The government itself will borrow the money, by issuing bonds – IOUs – on the taxpayer.It will lend this money to the banks. It will secure these loans with banks’ mortgages. It will require a discount on the mortgages – in other words it will accept the mortgages for say 90 pence for every pound of mortgage. This discount will give us, the taxpayers, some protection against mortgages within the packages of loans that go wrong and are not repaid, and against failure to pay the interest on some of them. After the transactions the banks have £50 billion more of government bonds which can easily be sold in the market for cash, whilst the government has security of around £55billion of mortgages. The interest received on the mortgages should exceed the interest on the loans. The government/Bank will ask for top up of security if the values of mortgages continue to fall.
The taxpayer will not be out of pocket if the government judge it correctly, but the taxpayer will be at some small risk until the transactions are unwound once the crisis has gone away. At some point the government and taxpayer have to get rid of the mortgages again and repay the borrowings with which they have paid for the loans based on them.The exact arrangement is more akin to loans to the commercial banks, which gives the taxpayer more protection than buying the mortgages.
Good news or bad news? Will it sort out the mortgage market?

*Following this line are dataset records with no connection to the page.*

First-principles data

Ga$_{3}$P$_{2}$As (P3m1), (11$\bar{2}$0) slab, 5.8 Å film by DFT (LDA) => ionization potential (IP) 5.4 eV
ordered Cd$_{0.5}$Zn$_{0.5}$Te (P3m1), (11$\bar{2}$0) slab, 9.0 Å film by PBE+D3(BJ) => ionization potential (IP) 5.3 eV
MoSSe (P-3m1), sheet, 2 layers by DFT (LDA) => ionization potential (IP) 6.0 eV
2H-SnS2 (P-3m1), sheet, 4 layers by optB86b-vdW => ionization potential (IP) 6.7 eV; vs expt.: SnS2 (P-3m1): ionisation energy 6.44 eV (single crystal, 300 K, slight surface contamination, possible band bending, XPS)
HfSiO4 (P63mc), (10-10) surface, 5.1 Å film by hybrid DFT (HSE06) => ionization potential (IP) 8.8 eV
monoclinic zirconia (P2$_{1}$/c), (001) slab, 10.6 Å film by DFT (r2SCAN) (remark: doubtful: the cells may differ in a second way, such as a distortion that only some of them made, so their differences needn't come from the stated change) => ionization potential (IP) 7.4 eV
Mg$_{2}$SnSiN$_{4}$ (I$\bar{4}$), (100) slab, 9.5 Å film by WC => ionization potential (IP) 5.2 eV
ilmenite cadmium metastannate (R$\bar{3}$), (11$\bar{2}$0) slab, 11.0 Å film by DFT (PBEsol) => ionization potential (IP) 6.9 eV
tetragonal zirconium oxysulfide (P4/nmm), (100) slab, 14.4 Å film by DFT (LDA) => ionization potential (IP) 6.3 eV
BaLa$_{2}$HfO$_{6}$, slab model of the (001) surface, about 9 Å thick (on the ordered crystal's own axes), with Y for the outermost La by r²SCAN+rVV10 => ionization potential (IP) 5.0 eV
β-hafnium nitride iodide, freestanding sheet, 1 layer by DFT (LDA) => ionization potential (IP) 5.2 eV
ordered PbTe$_{0.5}$S$_{0.5}$ (R$\bar{3}$m), (11$\bar{2}$0) slab, 8.9 Å film by HSE06@PBE => ionization potential (IP) 5.1 eV
CdPbSSe (R3m), (11$\bar{2}$0) slab, 4.1 Å film by HSE06@PBE => ionization potential (IP) 5.6 eV
α-quartz germanium dioxide (P3$_{2}$21), (0001) slab, 5.7 Å film by HSE06@PBE => ionization potential (IP) 9.5 eV
boron nitride (Fmm2), freestanding sheet, 2 layers by DFT (LDA) => ionization potential (IP) 6.0 eV
HfSSe (P3m1), freestanding sheet, 2 layers by DFT (LDA) (remark: doubtful) => ionization potential (IP) 5.8 eV
SrS, (110) film, about 8 Å thick, with Ba for the outermost Sr by optB88-vdW => ionization potential (IP) 3.8 eV
ordered Zn$_{0.75}$Cd$_{0.25}$Cl$_{2}$ (R$\bar{3}$m), freestanding sheet, 2 layers by rev-vdW-DF2 => ionization potential (IP) 8.0 eV
tetragonal scheelite BiVO4 (I41/a), (001) surface, 11.6 Å film by DFT (PBEsol) => ionization potential (IP) 7.2 eV
In$_{2}$AlNP$_{2}$ (P3m1), (11$\bar{2}$0) slab, 7.7 Å film by PBE+D3(BJ) => ionization potential (IP) 5.3 eV
Ga$_{3}$PAs$_{2}$ (P6$_{3}$mc), (10$\bar{1}$0) slab, 3.4 Å film by DFT (PBEsol) => ionization potential (IP) 5.3 eV
ordered Ga$_{0.5}$Al$_{0.5}$N (Pmn2$_{1}$), (100) slab, 9.4 Å film by DFT (LDA) => ionization potential (IP) 6.2 eV
rock-salt AgCl (Fm-3m), (001) surface, 5.4 Å film by DFT (PBEsol) => ionization potential (IP) 5.7 eV; vs expt.: AgCl (Fm-3m): ionisation energy 6 eV (photoemission threshold)
rh-indium oxide, (0001) slab, 9.7 Å film by DFT (PBEsol) => ionization potential (IP) 6.5 eV; vs expt.: In2O3 (Ia-3): ionisation energy 8.15 eV
CsCNS (Pnma), (100) slab, 4.0 Å film by PBE0@PBE => ionization potential (IP) 7.0 eV
InGaP2 (P3m1), (11-20) surface, 8.1 Å film by DFT (PBE) => ionization potential (IP) 5.4 eV
indium monoselenide (R3m), freestanding sheet, 3 layers by optB88-vdW => ionization potential (IP) 5.8 eV
Cd$_{5}$S$_{2}$Se$_{2}$Te (Imm2), (100) slab, 6.4 Å film by DFT (PBEsol) => ionization potential (IP) 5.7 eV
beta-gallium telluride, freestanding sheet, 4 layers by optB86b-vdW => ionization potential (IP) 4.8 eV; vs expt.: GaTe (C2/m): ionisation energy 4.95 eV
wurtzite aluminum arsenide (P6$_{3}$mc), (10$\bar{1}$0) slab, 3.5 Å film by PBE+D3(BJ) => ionization potential (IP) 5.5 eV; vs expt.: AlAs (F-43m): ionisation energy 6 eV
2H-tungsten disulfide, freestanding sheet, 2 layers by DFT (LDA) => ionization potential (IP) 5.5 eV; vs expt.: WS2 (R3m): ionisation energy 5.74 eV (film, 1 layer)
InGaAlAs$_{3}$ (Cm), (010) slab, 4.2 Å film by HSE06@PBE => ionization potential (IP) 5.7 eV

This transaction will of itself help in alleviating the shortage of cash in markets, and on its own should lead to new lending by the mortgage banks. As the mortgage banks acquire more cash/short term government bonds so they can lend more money to people seeking mortgages. It was a shortage of cash to meet depositors requirements and the lack of confidence in Northern Rock that led to the run on the Rock. If money and government bonds had been available like this in September 2007 there would not have been a run on the Rock.
However, it has to be seen in context. There are at least three other considerations which will limit the impact this helpful proposal will have:
1. At the same time the authorities are tightening regulation of the banks, demanding that they keep more cash on deposit at the Bank of England for any given amount of lending. Every pound of additional cash they have to keep cuts the value of this package, as it becomes a circular process. The authorities demand more cash for security from the banks. The banks do not have such cash. The authorities then give them the cash to meet the tougher requirements. No-one can borrow an extra penny, as the new cash is frozen.
2. The larger banks are international. Whilst the money will be offered to the UK subsidiary and intended for the UK mortgage market, in practise international banks look at the balance of their global business. Not all of the extra money, after allowing for bigger reserve requirements, will necessarily find its way into the UK mortgage market.
3. The UK market still has the problem of Northern Rock, which remains a negative influence on reviving the mortgage market because the government nationalised it. If instead of nationalising Northern had been offered this kind of support, it could now be offering new loans on a significant scale. Because it is under strict controls to repay the £24 billion taxpayer debt, and under strict surveillance not to be too competitive as a subsidised bank, it cannot play an important role in reviving the mortgage market in the UK.
So will it work?
It is a helpful package. Whether it is enough depends on how much further the authorities go in tightening reserve and cash requirements, and how quickly they want the Northern Rock money back.